The horror of Putin’s realm

Friday, 19 July, 2013 1 Comment

While the American traitor Edward Snowden eagerly seeks political asylum in Russia, the real face of Vladimir Putin’s police state has been exposed by the show-trial of protest leader Alexei Navalny. Yesterday, thousands took to the streets following his conviction on embezzlement charges. Navalny — a vocal critic of Putin — had denied the charges, saying the trial was politically motivated.

Scuffles broke in Moscow, St Petersburg and other cities in protests that continued late into the evening. Reports said dozens were detained by police.

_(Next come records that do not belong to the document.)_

[ωB97M-V//ωB97X-D3(BJ)] gaseous AlCl2(NC4H8), name: dichloro(pyrrolidino)aluminium: vertical ionization energy = 8.74 eV
[RPBE] Co (P63/mmc), B trapped at a vacancy, ferromagnetic, B next to 12 Co, including the vacancy's formation, B taken from B2H6 with release of H2 (remark: not checked against measurements): solution energy (without zero-point energy) = 1.13 eV, solution energy (with zero-point energy) = 0.72 eV
[ωB97M-V with measured sublimation enthalpies and rev-vdW-DF2's formation energy of the solid] reaction Ni(tmeda)Cl2(g) + 3/2 Si2H6(g) → NiSi2(s) + tmeda(g) + SiCl2(g) + 9/2 H2(g), tmeda: tetramethylethylenediamine (remark: this method missed its lab check): reaction enthalpy at 298 K = -0.62 eV
[r2SCAN] α-Al2O3 (R-3c, rhombohedral), substitutional Mo on the Al site (MoAl), ground-state configuration in each charge state (remark: not checked against measurements): relaxation volume (charge -1, Fermi level at the valence band top) = 11.0 Å³, relaxation volume (charge -1, Fermi level at the conduction band bottom) = 3.1 Å³
[PBE0-D3(BJ)] gas-phase reaction ZnCl(OMe) → ZnCl + OMe (remark: not checked against measurements): bond dissociation enthalpy at 298 K = 316.1 kJ/mol, reaction entropy at 298 K and 1 bar = 149 J/(mol K)
[rev-vdW-DF2//r²SCAN+rVV10] H-terminated Si(001)-(2×1) except at the reaction site, reaction Br* + H* → HBr(g) (recombinative desorption) at the two atoms of one dimer (Si-Br and Si-H), cell cross-section 2.36 nm² parallel to the surface (remark: not checked against measurements): reaction energy (to the separated products) = 2.89 eV, reaction energy (to the adsorbed products, before desorption) = 2.55 eV, desorption energy of the gaseous product = 0.34 eV
[r2SCAN] V_Al on Al-terminated C15-Al2Sc(111), bulk-terminated, minimum-surface-energy termination (remark: this method missed its lab check on pure metals' adatoms): migration barrier = 0.64 eV, activation energy of diffusion, formation plus migration (stoichiometric crystal at 300 °C) = 1.63 eV
[r²SCAN+rVV10] initially bare InP(110), after adsorbing 2.0 HCl per nm², 1.47 nm² cell (remark: from a provisional projection): mean H-P ICOHP (added H bonded to 1 P) = -6.50 eV, mean H-P bond order ICOBI (added H bonded to 1 P) = 0.95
DFT results

| crystal | space group | system | functional | result | experimental value |
|---|---|---|---|---|---|
| Sr2AuP | Fm-3m | - | PBEsol+D3(BJ) | computed smallest direct gap 0.863 eV | - |
| CdIn2Te4 | I4/m | - | HSE06 | computed smallest direct gap 1.321 eV | CdIn2Te4 (I-4): smallest direct gap = 1.25 eV (293 K, unpolarized, optical absorption) |
| H2SeSr2 | I4/mmm, #139 | [110], [001] shear strain component = +2.25% | r2SCAN | computed smallest direct gap 2.783 eV | - |
| I4InNaRb2 | P2/m, #10 | ε_biax = -0.75% in the (100) plane | PBE0 | computed smallest direct gap 4.256 eV | - |
| CuKO | I4/mmm, #139 | ε_biax = +3% in the (001) plane | PBEsol | computed smallest direct gap 1.192 eV | - |
| AgCa2IO6 | R3, #146 | uniaxial [1-100] strain of +4.5% | PBEsol | computed smallest direct gap 1.339 eV | - |
| ordered AgTe0.25S1.75 | P1, #1 | ε_biax = +3.6% in the (001) plane, all other strains zero | r2SCAN+SOC | computed smallest direct gap 1.691 eV | - |
| Ba2CaB2Te2Se4 | P-1 | - | DD-RSH-CAM | computed smallest direct gap 2.757 eV | - |
| 2H-gallium monophosphide | - | ε_biax = +0.75% in the (10-10) plane | HSE06 | computed smallest direct gap 2.165 eV | GaP (P63mc): band gap = 2.19 eV (nanostructure, film, 10 K, photoluminescence excitation) |
| ordered Mg0.25Zn0.75S | P-43m, #215 | - | M06-HF | computed smallest direct gap 8.440 eV | Mg0.25Zn0.75S (alloy, P63mc): band gap = 3.95 eV (film, 300 K, optical transmission) |
| ordered TlGaSe1.5Te0.5 | R3m, #160 | ε_biax = +2.4% in the (0001) plane, all other strains zero | HSE06+D3(BJ) | computed smallest direct gap 0.358 eV; energy relative to the unstrained cell 9.393 meV/atom; mean in-plane stress, positive in tension 2.140 GPa | - |
| MgZnSSe | Pmm2 | - | LAK | computed smallest direct gap 3.005 eV | - |
| BSe | R-3m | on the lattice of BS | HSE06+D3(BJ) | computed smallest direct gap 4.439 eV | - |
| AgBr (silver monobromide) | P42/mnm, #136 | - | r2SCAN | computed smallest direct gap 1.624 eV | AgBr (phase not stated): smallest direct gap = 4.44 eV (4.2 K, exciton peak plus binding energy, optical absorption) |
| LiLu2NbO6 | R3, #146 | - | HSE06 | computed smallest direct gap 5.517 eV | - |
| ordered Sc0.75Al0.25N | I4/mmm, #139 | ε_biax = -1% in the (001) plane | HSE06 | computed smallest direct gap 1.400 eV; energy relative to the unstrained cell 3.172 meV/atom; mean in-plane stress, positive in tension -4.662 GPa | - |
| PtS2Se2Sn | P-3m1, #164 | ε_biax = -1% in the (0001) plane | HSE06+D3(BJ) | computed smallest direct gap 1.882 eV; energy relative to the unstrained cell 2.285 meV/atom; mean in-plane stress, positive in tension -1.742 GPa | - |
| CuSScSe | P3m1, #156 | - | r2SCAN | computed smallest direct gap 1.475 eV | - |
| B3InN4 | Cm, #8 | ε_biax = +0.5% in the (001) plane | evGW@r2SCAN | computed smallest direct gap 1.990 eV | - |
| orthorhombic lanthanum orthotantalate | - | ε_biax = +1.5% in the (100) plane | r2SCAN+SOC | computed smallest direct gap 4.120 eV | - |
| BaO2 (barium dioxide) | Cmcm, #63 | uniaxial [010] strain of -1.2% | B3LYP | computed smallest direct gap 4.669 eV | - |
| KLi2PS4 | I-42m, #121 | - | r2SCAN | computed smallest direct gap 2.814 eV | - |
| LiMg2Se4Tl | Cm, #8 | - | LDA+SOC | computed smallest direct gap 0.368 eV | - |
| bixbyite gallium sesquioxide | - | under 6 GPa | HSE06 | computed smallest direct gap 4.695 eV | Ga2O3 (β, C2/m) at ambient pressure: smallest direct gap = 4.9 eV (ARPES) |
Computed values

formula  symmetry  case  functional  IP [eV]  measured
InAlN2(11-20) slab  P3m1, trigonal  8.3 Å film  HSE06@PBE  6.14  -
SnSi2Ge3(100) slab  Pmn2_1, orthorhombic  8.1 Å film, hydrogen-capped  HSE06  4.95  -
GaAs  -  (110)-oriented film, about 8 Å thick, with P for the outermost As  MS2  5.43  -
wurtzite InSb(11-20) slab  -  6.9 Å film  r2SCAN  5.13  InSb (F-43m): ionisation energy = 4.77 eV
chalcopyrite-type ZnGeP2(110) slab  -  3.9 Å film  PBE  5.72  -
MgTaNbO6(100) slab  P-42_1m, tetragonal  9.5 Å film  PBEsol  8.01  -
KNaTe(001) slab  Pnma, orthorhombic  18.7 Å film  PBEsol+D3(BJ)  3.59  -
wurtzite HgTe  P63mc  (10-10) surface, 8.0 Å film  PBEsol  4.91  HgTe (F-43m): ionisation energy = 5.5 eV (photoelectric threshold)
wurtzite InN(11-20) slab  -  10.7 Å film  r2SCAN  5.42  -
Be3ZnS2Te2(11-20) slab  R3m, rhombohedral  3.8 Å film  HSE06  6.56  -
LiSbTe2(11-20) slab  R-3m, rhombohedral  4.3 Å film  PBEsol  4.58  -
SnSiO4(100) slab  Pmn2_1, orthorhombic  7.4 Å film  PBEsol  6.48  -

{"formula": "Sr6SiSn2", "sg": "P-62m", "xc": "PET-MAD-S 1.6 (machine-learned potential)", "lowest optical phonon at the zone centre (negative if imaginary) [cm⁻¹]": 61.43}
{"formula": "intermetallic CoNi5", "sg": "P4/mmm", "xc": "PET-OMat-S (machine-learned potential)", "lowest optical phonon at the zone centre (negative if imaginary) [cm⁻¹]": 108.4}
{"formula": "Ta3AsP2", "sg": "P-6m2", "xc": "PBEsol", "lowest optical phonon at the zone centre (negative if imaginary) [cm⁻¹]": 127.3}
{"formula": "vanadium palladium silver sulfide V2PdAgS4", "sg": "P-3m1", "xc": "PBEsol", "lowest optical phonon at the zone centre (negative if imaginary) [cm⁻¹]": 41.29}
{"formula": "lithium zinc silicide Li2ZnSi", "sg": "F-43m", "xc": "SevenNet-l3i5 (machine-learned potential)", "lowest optical phonon at the zone centre (negative if imaginary) [cm⁻¹]": 148.4}
{"formula": "CuSScSe", "sg": "C2/m", "xc": "PBEsol", "lowest optical phonon at the zone centre (negative if imaginary) [cm⁻¹]": 84.73}
{"formula": "Mg2Pb2Se3Te", "sg": "P1", "xc": "PET-MAD-S 1.6 (machine-learned potential)", "lowest optical phonon at the zone centre (negative if imaginary) [cm⁻¹]": 39.29}
{"formula": "potassium lanthanum niobium oxide KLaNb2O6", "sg": "I-42m", "xc": "MACE-MPA-0 (machine-learned potential)", "lowest optical phonon at the zone centre (negative if imaginary) [cm⁻¹]": -61.72}
{"formula": "zirconium titanium chromium nitride Zr2Ti2CrN5", "sg": "I4mm", "xc": "PBEsol", "remark": "not the ground state", "lowest optical phonon at the zone centre (negative if imaginary) [cm⁻¹]": 120.3}
{"formula": "hafnium molybdenum silicide HfMoSi", "sg": "P-62m", "xc": "PET-OMAD-S (machine-learned potential)", "lowest optical phonon at the zone centre (negative if imaginary) [cm⁻¹]": 91.11}
{"formula": "AgBaSbSe3", "sg": "P2_1/m", "xc": "r2SCAN", "lowest optical phonon at the zone centre (negative if imaginary) [cm⁻¹]": -26.89}
{"formula": "intermetallic Nb2PtAl3", "sg": "P6_3/mmc", "xc": "PET-MAD-S 1.6 (machine-learned potential)", "lowest optical phonon at the zone centre (negative if imaginary) [cm⁻¹]": 75.35}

{"compound": "strontium fluorapatite (Sr5(PO4)3F)", "system": "P 2p core electrons, reference: CoP, in space group 62", "method": "DFT-r2SCAN", "binding energy from the valence band top [eV]": 130.59, "binding energy shift [eV]": 1.09, "initial state part of the shift [eV]": -1.77, "screening part of the shift [eV]": 2.85}
{"compound": "Ag2SiS3", "space_group": "Cc", "system": "electrons", "method": "r2SCAN+SOC", "Seebeck coefficient at 600 K (doping 1e+18 per cm³) [μV/K]": -400, "Seebeck coefficient at 600 K (doping 1e+19 per cm³) [μV/K]": -210, "Seebeck coefficient at 600 K (doping 1e+20 per cm³) [μV/K]": -70}
{"compound": "GaAuHf", "space_group": "P-6m2", "method": "HSE06+SOC", "undoped Seebeck coefficient (a, 300 K) [μV/K]": -6, "undoped Seebeck coefficient (a, 600 K) [μV/K]": -2, "undoped Seebeck coefficient (a, 900 K) [μV/K]": 4, "undoped Seebeck coefficient (c, 300 K) [μV/K]": -42, "undoped Seebeck coefficient (c, 600 K) [μV/K]": -61, "undoped Seebeck coefficient (c, 900 K) [μV/K]": -70}
{"compound": "Mg2Sr Laves phase", "method": "DFT-r2SCAN", "plasma energy (a) [eV]": 3.7, "plasma energy (c) [eV]": 3.4}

That most useful site, The Interpreter, which translates important articles from Russian, offers Navalny’s last and very emotional blog post before yesterday’s sentencing. In it, he appeals to every single person in the country, with the exception, perhaps, of Edward Snowden. From “Before the sentence…“, a snippet: “No one is in a position to resist stronger than you. It is your duty to the rest, if you realize it; it is the sort of thing that it is impossible to delegate to someone else. There is no one else, except you. If you are reading this, then you are in fact the resistance.”